* **CHECK YOUR UNDERSTANDING**:
1 > List, in order, every sentence in the text on defeating the buzzer that contains the word "light" or "lights".
2 > According to the text on defeating the buzzer, to what is the plate that holds the buzzer attached?

* **DOCUMENT EXTRACT**:
========
Defeating the buzzer is really quite simple.

There are two door switches on the passenger side. One is for the 
buzzer, and one for the door marker lights. Simply reach behind the 
switches and remove one wire from one switch. It will either turn off 
the buzzer or the light. Of course if it turns off the light, replace 
the wire and pull one wire from the other switch.

If, as you say, defeating the buzzer this way causes other problems... 
(I don't have the wiring diagram with me now, so I'm not sure how that 
can be...) Then you can disconnect the wire directly at the buzzer. The 
buzzer is located on a plate that is attached to the steering column 
bracket, left hand side. The plate has three or so modules mounted on 
it, the buzzer is one of these. Disconnect one wire from the buzzer there.
========
* **RECORDS SUPPLIED**:
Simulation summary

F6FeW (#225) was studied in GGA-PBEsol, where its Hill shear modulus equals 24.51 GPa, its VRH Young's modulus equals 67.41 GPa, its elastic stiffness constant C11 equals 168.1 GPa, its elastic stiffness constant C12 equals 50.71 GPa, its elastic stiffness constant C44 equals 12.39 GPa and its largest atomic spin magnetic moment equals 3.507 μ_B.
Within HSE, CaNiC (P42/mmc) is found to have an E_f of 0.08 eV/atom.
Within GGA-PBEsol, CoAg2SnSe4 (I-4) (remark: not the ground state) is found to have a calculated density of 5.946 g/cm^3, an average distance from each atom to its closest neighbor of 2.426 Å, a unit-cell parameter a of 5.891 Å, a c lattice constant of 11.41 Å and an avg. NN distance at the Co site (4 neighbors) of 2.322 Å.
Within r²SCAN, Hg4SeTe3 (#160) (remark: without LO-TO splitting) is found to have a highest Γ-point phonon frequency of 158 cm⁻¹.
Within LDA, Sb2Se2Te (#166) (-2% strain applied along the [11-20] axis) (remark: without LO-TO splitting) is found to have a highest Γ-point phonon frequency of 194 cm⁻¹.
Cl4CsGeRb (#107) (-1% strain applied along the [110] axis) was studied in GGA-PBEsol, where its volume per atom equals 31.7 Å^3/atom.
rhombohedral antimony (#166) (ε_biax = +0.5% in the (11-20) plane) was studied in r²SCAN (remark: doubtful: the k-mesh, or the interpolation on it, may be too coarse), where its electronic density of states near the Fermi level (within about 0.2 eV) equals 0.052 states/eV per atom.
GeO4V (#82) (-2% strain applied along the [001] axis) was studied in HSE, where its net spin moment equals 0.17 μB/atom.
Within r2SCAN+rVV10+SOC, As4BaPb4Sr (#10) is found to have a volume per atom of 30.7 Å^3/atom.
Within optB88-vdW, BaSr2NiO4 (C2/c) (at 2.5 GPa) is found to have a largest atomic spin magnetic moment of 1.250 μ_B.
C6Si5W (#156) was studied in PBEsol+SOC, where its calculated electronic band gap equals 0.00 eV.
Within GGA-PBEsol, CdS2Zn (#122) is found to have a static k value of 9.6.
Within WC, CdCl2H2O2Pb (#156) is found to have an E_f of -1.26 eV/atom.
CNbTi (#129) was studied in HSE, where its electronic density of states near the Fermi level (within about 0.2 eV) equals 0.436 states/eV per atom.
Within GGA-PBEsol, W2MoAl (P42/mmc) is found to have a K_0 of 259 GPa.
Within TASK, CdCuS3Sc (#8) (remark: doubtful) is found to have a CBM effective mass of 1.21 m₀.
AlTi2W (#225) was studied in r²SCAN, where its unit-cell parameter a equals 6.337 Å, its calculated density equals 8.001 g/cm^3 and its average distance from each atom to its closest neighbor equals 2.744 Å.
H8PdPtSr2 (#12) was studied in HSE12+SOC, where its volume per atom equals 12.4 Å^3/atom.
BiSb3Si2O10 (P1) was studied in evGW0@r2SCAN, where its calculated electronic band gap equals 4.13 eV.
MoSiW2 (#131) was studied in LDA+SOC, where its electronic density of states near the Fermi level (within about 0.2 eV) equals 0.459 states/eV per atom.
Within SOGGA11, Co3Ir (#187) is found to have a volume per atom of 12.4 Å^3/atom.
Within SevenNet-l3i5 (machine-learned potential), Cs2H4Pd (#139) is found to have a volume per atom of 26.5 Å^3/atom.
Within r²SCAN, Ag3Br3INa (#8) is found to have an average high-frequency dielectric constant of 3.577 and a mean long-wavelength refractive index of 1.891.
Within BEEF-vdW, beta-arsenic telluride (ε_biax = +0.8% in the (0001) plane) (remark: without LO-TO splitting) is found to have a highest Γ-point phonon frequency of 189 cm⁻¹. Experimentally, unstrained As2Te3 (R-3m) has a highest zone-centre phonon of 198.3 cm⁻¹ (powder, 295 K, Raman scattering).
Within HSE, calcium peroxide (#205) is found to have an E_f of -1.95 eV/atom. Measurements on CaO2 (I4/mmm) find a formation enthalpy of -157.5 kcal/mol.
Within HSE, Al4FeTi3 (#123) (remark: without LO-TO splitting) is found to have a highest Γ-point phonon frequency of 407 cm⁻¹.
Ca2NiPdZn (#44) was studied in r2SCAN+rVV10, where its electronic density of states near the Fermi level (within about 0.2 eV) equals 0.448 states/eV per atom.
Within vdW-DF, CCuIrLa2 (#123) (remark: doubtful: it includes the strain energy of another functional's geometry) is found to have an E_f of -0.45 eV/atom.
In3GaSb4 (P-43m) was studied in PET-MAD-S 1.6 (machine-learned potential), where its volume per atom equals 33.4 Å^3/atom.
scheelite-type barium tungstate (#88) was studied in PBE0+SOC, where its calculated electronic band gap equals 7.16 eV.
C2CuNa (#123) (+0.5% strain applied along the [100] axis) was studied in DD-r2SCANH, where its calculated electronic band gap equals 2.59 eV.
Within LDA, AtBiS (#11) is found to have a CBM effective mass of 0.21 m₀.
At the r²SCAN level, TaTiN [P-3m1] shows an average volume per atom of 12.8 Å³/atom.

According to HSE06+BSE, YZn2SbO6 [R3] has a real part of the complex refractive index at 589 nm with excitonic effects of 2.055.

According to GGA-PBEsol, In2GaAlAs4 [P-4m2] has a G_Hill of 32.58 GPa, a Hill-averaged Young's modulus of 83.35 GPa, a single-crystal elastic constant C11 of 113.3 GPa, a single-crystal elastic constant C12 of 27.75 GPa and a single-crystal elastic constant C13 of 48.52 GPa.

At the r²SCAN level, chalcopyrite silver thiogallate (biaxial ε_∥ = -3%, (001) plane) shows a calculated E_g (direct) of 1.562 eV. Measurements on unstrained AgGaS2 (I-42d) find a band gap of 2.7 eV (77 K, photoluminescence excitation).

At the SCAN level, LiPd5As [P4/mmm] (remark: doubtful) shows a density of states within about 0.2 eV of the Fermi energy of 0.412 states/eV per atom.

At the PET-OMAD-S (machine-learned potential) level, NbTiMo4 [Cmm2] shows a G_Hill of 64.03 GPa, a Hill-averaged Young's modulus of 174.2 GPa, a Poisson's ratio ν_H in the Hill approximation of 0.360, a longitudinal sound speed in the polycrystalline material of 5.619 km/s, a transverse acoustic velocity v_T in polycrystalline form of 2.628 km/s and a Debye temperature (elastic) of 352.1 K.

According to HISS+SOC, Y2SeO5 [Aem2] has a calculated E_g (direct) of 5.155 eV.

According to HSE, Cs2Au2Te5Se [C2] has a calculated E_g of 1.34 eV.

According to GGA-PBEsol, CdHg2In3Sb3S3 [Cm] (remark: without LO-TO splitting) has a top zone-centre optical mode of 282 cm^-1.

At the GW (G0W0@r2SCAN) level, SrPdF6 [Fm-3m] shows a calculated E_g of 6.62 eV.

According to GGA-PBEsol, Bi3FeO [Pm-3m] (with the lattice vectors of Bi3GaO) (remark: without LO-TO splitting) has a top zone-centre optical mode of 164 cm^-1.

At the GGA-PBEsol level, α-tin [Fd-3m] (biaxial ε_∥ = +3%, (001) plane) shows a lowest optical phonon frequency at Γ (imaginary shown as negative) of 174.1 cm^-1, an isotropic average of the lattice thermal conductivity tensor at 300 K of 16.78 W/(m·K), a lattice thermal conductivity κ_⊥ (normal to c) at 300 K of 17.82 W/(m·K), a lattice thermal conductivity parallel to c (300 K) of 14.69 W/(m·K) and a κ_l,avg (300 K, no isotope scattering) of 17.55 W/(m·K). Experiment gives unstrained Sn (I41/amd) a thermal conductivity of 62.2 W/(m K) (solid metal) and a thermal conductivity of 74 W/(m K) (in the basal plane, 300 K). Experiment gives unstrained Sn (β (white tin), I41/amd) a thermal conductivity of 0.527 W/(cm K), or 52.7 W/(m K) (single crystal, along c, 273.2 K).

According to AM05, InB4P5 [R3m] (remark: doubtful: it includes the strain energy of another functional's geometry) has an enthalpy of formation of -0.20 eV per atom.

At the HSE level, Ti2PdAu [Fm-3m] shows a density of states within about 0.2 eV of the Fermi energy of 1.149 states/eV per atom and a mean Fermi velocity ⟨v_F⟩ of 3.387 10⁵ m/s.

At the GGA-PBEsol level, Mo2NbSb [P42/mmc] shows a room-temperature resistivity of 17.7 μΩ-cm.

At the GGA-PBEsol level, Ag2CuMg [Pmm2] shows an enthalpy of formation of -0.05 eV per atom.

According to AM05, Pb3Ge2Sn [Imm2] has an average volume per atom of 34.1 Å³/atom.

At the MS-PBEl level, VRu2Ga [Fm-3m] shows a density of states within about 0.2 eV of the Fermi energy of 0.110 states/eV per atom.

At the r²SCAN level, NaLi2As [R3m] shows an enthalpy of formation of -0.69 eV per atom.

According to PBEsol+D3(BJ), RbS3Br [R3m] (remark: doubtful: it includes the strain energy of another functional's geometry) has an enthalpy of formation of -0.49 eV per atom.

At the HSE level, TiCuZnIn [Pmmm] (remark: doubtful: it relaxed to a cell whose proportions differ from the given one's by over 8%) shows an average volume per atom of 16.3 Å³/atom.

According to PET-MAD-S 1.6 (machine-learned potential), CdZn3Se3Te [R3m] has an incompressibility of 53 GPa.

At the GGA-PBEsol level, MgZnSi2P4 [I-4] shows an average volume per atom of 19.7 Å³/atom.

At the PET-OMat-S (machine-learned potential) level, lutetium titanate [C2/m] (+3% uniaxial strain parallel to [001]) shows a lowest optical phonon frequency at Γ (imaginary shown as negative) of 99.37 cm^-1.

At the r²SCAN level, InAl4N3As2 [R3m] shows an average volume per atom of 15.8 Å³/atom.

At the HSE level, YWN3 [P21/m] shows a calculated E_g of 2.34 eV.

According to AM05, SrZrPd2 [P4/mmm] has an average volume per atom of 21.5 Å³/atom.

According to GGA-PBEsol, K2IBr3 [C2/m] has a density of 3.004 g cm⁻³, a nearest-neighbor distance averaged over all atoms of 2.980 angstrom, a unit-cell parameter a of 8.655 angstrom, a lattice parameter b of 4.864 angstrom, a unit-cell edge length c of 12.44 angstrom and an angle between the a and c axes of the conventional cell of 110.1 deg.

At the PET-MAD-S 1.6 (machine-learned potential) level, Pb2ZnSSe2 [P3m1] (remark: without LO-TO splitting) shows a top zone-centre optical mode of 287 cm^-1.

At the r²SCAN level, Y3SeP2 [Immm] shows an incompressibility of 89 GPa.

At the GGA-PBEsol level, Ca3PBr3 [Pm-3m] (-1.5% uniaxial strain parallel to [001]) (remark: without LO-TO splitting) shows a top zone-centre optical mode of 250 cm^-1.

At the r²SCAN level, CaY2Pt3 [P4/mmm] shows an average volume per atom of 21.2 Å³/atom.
========
* **ANSWERS TO THE PROBLEMS**:
1 >
- "One is for the buzzer, and one for the door marker lights."
- "It will either turn off the buzzer or the light."
- "Of course if it turns off the light, replace the wire and pull one wire from the other switch."

2 > The steering column bracket, left hand side.